I was confronted with my male co-worker referring to me as ‘maga-slaga’, despite the fact I was in a happy committed relationship. Of course, I will never forget my assistant manager predicting that I would cheat on my boyfriend after only a few nights.

These are just some of the assumptions associated with these types of destinations. It’s thought to be just sex, alcohol, sun, sex and alcohol, and then a vomit filled plane journey home.

The tearful day came when I had to jump on the plane, with no friends or family beside me and fly to the unknown.

I’d met my new roommates, I’d barely unpacked, and it was time for my first night on the legendary Magaluf strip. It was chaos, absolute chaos but I loved it. We went on a bar crawl with the company reps who help you get an apartment and as the night went on I got to know them a bit better.

They both had girlfriends and whilst one flirted with all the girls, the other bragged shamelessly about always cheating on his girlfriend of two years, even saying “I love my girlfriend but I love Maga girls more”. Of course, this was hilarious, why wouldn’t it be? A man in a committed relationship, constantly cheating on his girlfriend... "absolute lad."

Then we proceeded to hear about the girls of Magaluf, how the shot girls will do anything to make money. I heard about the girl who gave oral sex to 24 lads in one of the clubs for a free drink. Just to clarify, on later investigation it wasn’t 24 lads, and this girl was so drunk she could barely stand or keep her head up. She was promised a free holiday and was so drunk she actually did it.

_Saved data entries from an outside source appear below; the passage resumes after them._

Relaxed structures: Au5Pd3Sn8

Biaxial strain was applied to Au5Pd3Sn8 in the (0001) plane. Positive strain is tensile. The atoms and the rest of the lattice relaxed, so that the only stress is the imposed one.

Au5Pd3Sn8 (P-3m1), relaxed in r2SCAN (VASP):
{"group": "P-3m1", "cell": {"a": 4.219, "c": 22.568}, "sites": [["Au", "1a", 0, 0, 0], ["Au", "2c", 0, 0, 0.2479], ["Au", "2c", 0, 0, 0.3765], ["Pd", "1b", 0, 0, 0.5], ["Pd", "2c", 0, 0, 0.124], ["Sn", "2d", "1/3", "2/3", 0.1819], ["Sn", "2d", "1/3", "2/3", 0.4422], ["Sn", "2d", "1/3", "2/3", 0.688], ["Sn", "2d", "1/3", "2/3", 0.934]]}

Au5Pd3Sn8 (P-3m1), -1.5% biaxial strain in the (0001) plane, relaxed in r2SCAN (VASP):
{"group": "P-3m1", "cell": {"a": 4.156, "c": 22.932}, "sites": [["Au", "1a", 0, 0, 0], ["Au", "2c", 0, 0, 0.2477], ["Au", "2c", 0, 0, 0.3765], ["Pd", "1b", 0, 0, 0.5], ["Pd", "2c", 0, 0, 0.124], ["Sn", "2d", "1/3", "2/3", 0.182], ["Sn", "2d", "1/3", "2/3", 0.4419], ["Sn", "2d", "1/3", "2/3", 0.6881], ["Sn", "2d", "1/3", "2/3", 0.9345]]}

Au5Pd3Sn8 (P-3m1), -1.5% biaxial strain in the (0001) plane, relaxed in PBEsol (VASP):
{"group": "P-3m1", "cell": {"a": 4.134, "c": 22.684}, "sites": [["Au", "1a", 0, 0, 0], ["Au", "2c", 0, 0, 0.2477], ["Au", "2c", 0, 0, 0.3764], ["Pd", "1b", 0, 0, 0.5], ["Pd", "2c", 0, 0, 0.124], ["Sn", "2d", "1/3", "2/3", 0.1819], ["Sn", "2d", "1/3", "2/3", 0.442], ["Sn", "2d", "1/3", "2/3", 0.6881], ["Sn", "2d", "1/3", "2/3", 0.9344]]}

Au5Pd3Sn8 (P-3m1), -0.75% biaxial strain in the (0001) plane, relaxed in r2SCAN (VASP):
{"group": "P-3m1", "cell": {"a": 4.187, "c": 22.746}, "sites": [["Au", "1a", 0, 0, 0], ["Au", "2c", 0, 0, 0.2478], ["Au", "2c", 0, 0, 0.3765], ["Pd", "1b", 0, 0, 0.5], ["Pd", "2c", 0, 0, 0.124], ["Sn", "2d", "1/3", "2/3", 0.1819], ["Sn", "2d", "1/3", "2/3", 0.442], ["Sn", "2d", "1/3", "2/3", 0.688], ["Sn", "2d", "1/3", "2/3", 0.9343]]}

Au5Pd3Sn8 (P-3m1), -0.75% biaxial strain in the (0001) plane, relaxed in PBEsol (VASP):
{"group": "P-3m1", "cell": {"a": 4.166, "c": 22.494}, "sites": [["Au", "1a", 0, 0, 0], ["Au", "2c", 0, 0, 0.2479], ["Au", "2c", 0, 0, 0.3764], ["Pd", "1b", 0, 0, 0.5], ["Pd", "2c", 0, 0, 0.1239], ["Sn", "2d", "1/3", "2/3", 0.1818], ["Sn", "2d", "1/3", "2/3", 0.4421], ["Sn", "2d", "1/3", "2/3", 0.688], ["Sn", "2d", "1/3", "2/3", 0.9342]]}

Au5Pd3Sn8 (P-3m1), +0.75% biaxial strain in the (0001) plane, relaxed in r2SCAN (VASP):
{"group": "P-3m1", "cell": {"a": 4.25, "c": 22.405}, "sites": [["Au", "1a", 0, 0, 0], ["Au", "2c", 0, 0, 0.248], ["Au", "2c", 0, 0, 0.3763], ["Pd", "1b", 0, 0, 0.5], ["Pd", "2c", 0, 0, 0.1239], ["Sn", "2d", "1/3", "2/3", 0.1817], ["Sn", "2d", "1/3", "2/3", 0.4424], ["Sn", "2d", "1/3", "2/3", 0.688], ["Sn", "2d", "1/3", "2/3", 0.9337]]}

Au5Pd3Sn8 (P-3m1), +0.75% biaxial strain in the (0001) plane, relaxed in PBEsol (VASP):
{"group": "P-3m1", "cell": {"a": 4.229, "c": 22.152}, "sites": [["Au", "1a", 0, 0, 0], ["Au", "2c", 0, 0, 0.248], ["Au", "2c", 0, 0, 0.3762], ["Pd", "1b", 0, 0, 0.5], ["Pd", "2c", 0, 0, 0.1239], ["Sn", "2d", "1/3", "2/3", 0.1816], ["Sn", "2d", "1/3", "2/3", 0.4424], ["Sn", "2d", "1/3", "2/3", 0.6881], ["Sn", "2d", "1/3", "2/3", 0.9337]]}

Au5Pd3Sn8 (P-3m1), +1.5% biaxial strain in the (0001) plane, relaxed in r2SCAN (VASP):
{"group": "P-3m1", "cell": {"a": 4.282, "c": 22.246}, "sites": [["Au", "1a", 0, 0, 0], ["Au", "2c", 0, 0, 0.2479], ["Au", "2c", 0, 0, 0.3761], ["Pd", "1b", 0, 0, 0.5], ["Pd", "2c", 0, 0, 0.1239], ["Sn", "2d", "1/3", "2/3", 0.1815], ["Sn", "2d", "1/3", "2/3", 0.4425], ["Sn", "2d", "1/3", "2/3", 0.6881], ["Sn", "2d", "1/3", "2/3", 0.9335]]}

Au5Pd3Sn8 (P-3m1), +1.5% biaxial strain in the (0001) plane, relaxed in PBEsol (VASP):
{"group": "P-3m1", "cell": {"a": 4.26, "c": 21.994}, "sites": [["Au", "1a", 0, 0, 0], ["Au", "2c", 0, 0, 0.2479], ["Au", "2c", 0, 0, 0.376], ["Pd", "1b", 0, 0, 0.5], ["Pd", "2c", 0, 0, 0.1237], ["Sn", "2d", "1/3", "2/3", 0.1814], ["Sn", "2d", "1/3", "2/3", 0.4426], ["Sn", "2d", "1/3", "2/3", 0.6882], ["Sn", "2d", "1/3", "2/3", 0.9336]]}

Au5Pd3Sn8 (P-3m1), +1.5% biaxial strain in the (0001) plane, other dimensions held, relaxed in r2SCAN (VASP):
{"group": "P-3m1", "cell": {"a": 4.282, "c": 22.567}, "sites": [["Au", "1a", 0, 0, 0], ["Au", "2c", 0, 0, 0.2479], ["Au", "2c", 0, 0, 0.3764], ["Pd", "1b", 0, 0, 0.5], ["Pd", "2c", 0, 0, 0.1239], ["Sn", "2d", "1/3", "2/3", 0.1815], ["Sn", "2d", "1/3", "2/3", 0.4425], ["Sn", "2d", "1/3", "2/3", 0.688], ["Sn", "2d", "1/3", "2/3", 0.9336]]}

Au5Pd3Sn8 (P-3m1), +1.5% biaxial strain in the (0001) plane, other dimensions held, relaxed in PBEsol (VASP):
{"group": "P-3m1", "cell": {"a": 4.26, "c": 22.319}, "sites": [["Au", "1a", 0, 0, 0], ["Au", "2c", 0, 0, 0.2479], ["Au", "2c", 0, 0, 0.3762], ["Pd", "1b", 0, 0, 0.5], ["Pd", "2c", 0, 0, 0.1239], ["Sn", "2d", "1/3", "2/3", 0.1814], ["Sn", "2d", "1/3", "2/3", 0.4425], ["Sn", "2d", "1/3", "2/3", 0.6881], ["Sn", "2d", "1/3", "2/3", 0.9337]]}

Now she is judged for being a slag. She’s slut shamed every time she’s mentioned as you walk past the infamous club, but the group of boys who took advantage of a girl who didn’t even know where she was, well... they're "absolute lads."

I remember one boy I met, as we all sat having drinks, began boasting about how he has a different girl every night, how he’d even slept with a bride to be. He then proceeded to talk about how some girls in Magaluf were complete slags, they’d have sex with a few men a week and flirt with everyone who gave them attention.

These girls were slags but boys like him, well they were "absolute lads."

We were constantly warned about having our drinks spiked; but who was telling the lads NOT to spike girls drinks? Who was warning them about the punishment of spiking drinks? Who was telling them about the mental effect, having your drink spiked has on a person? No one. It was just something that happened, that’s the way it was and it wasn’t going to change.

We live in a world where it becomes the girl’s responsibility not to be drugged by another person. "Did you put your drink down?" "Was you leading him on?" "What were you wearing?" Slag.

But the boy who bought the girl home? "Absolute lad."

There’s a double standard in today’s generation and generations before that we’re all aware of, yet re-enforce every day.

Whilst I’m providing evidence of slut shaming in its purest form, you’ll come across it in school, work or on social media daily. The only way to stop this is to think before we speak.

Before you call her a slag, stop and think, would you say that about a man? She’s her own woman, isn’t she entitled to do what she wants? The same as any person.

Our bodies and minds are our own. Each one of us unique. We should be free to make our own choices and decisions, regardless of our gender.

I remained faithful, despite the stereotype, and I had an amazing month in Magaluf.

I loved it, but apparently the only people who love Magaluf are lads and slags. So what does that make me?

What do we call a woman who does what she wants, when she wants? An absolute lass.

By Sarah Hannah.

Sarah has spent the larger proportion of her life battling with crippling social anxiety. She has taken a back seat in life, observing how we treat each other and the earth. Sarah wants to confront these issues head on, as she overcomes her anxiety. Sarah is working towards going to university and has hopes of entering the publishing world to use her knowledge and writing to help others.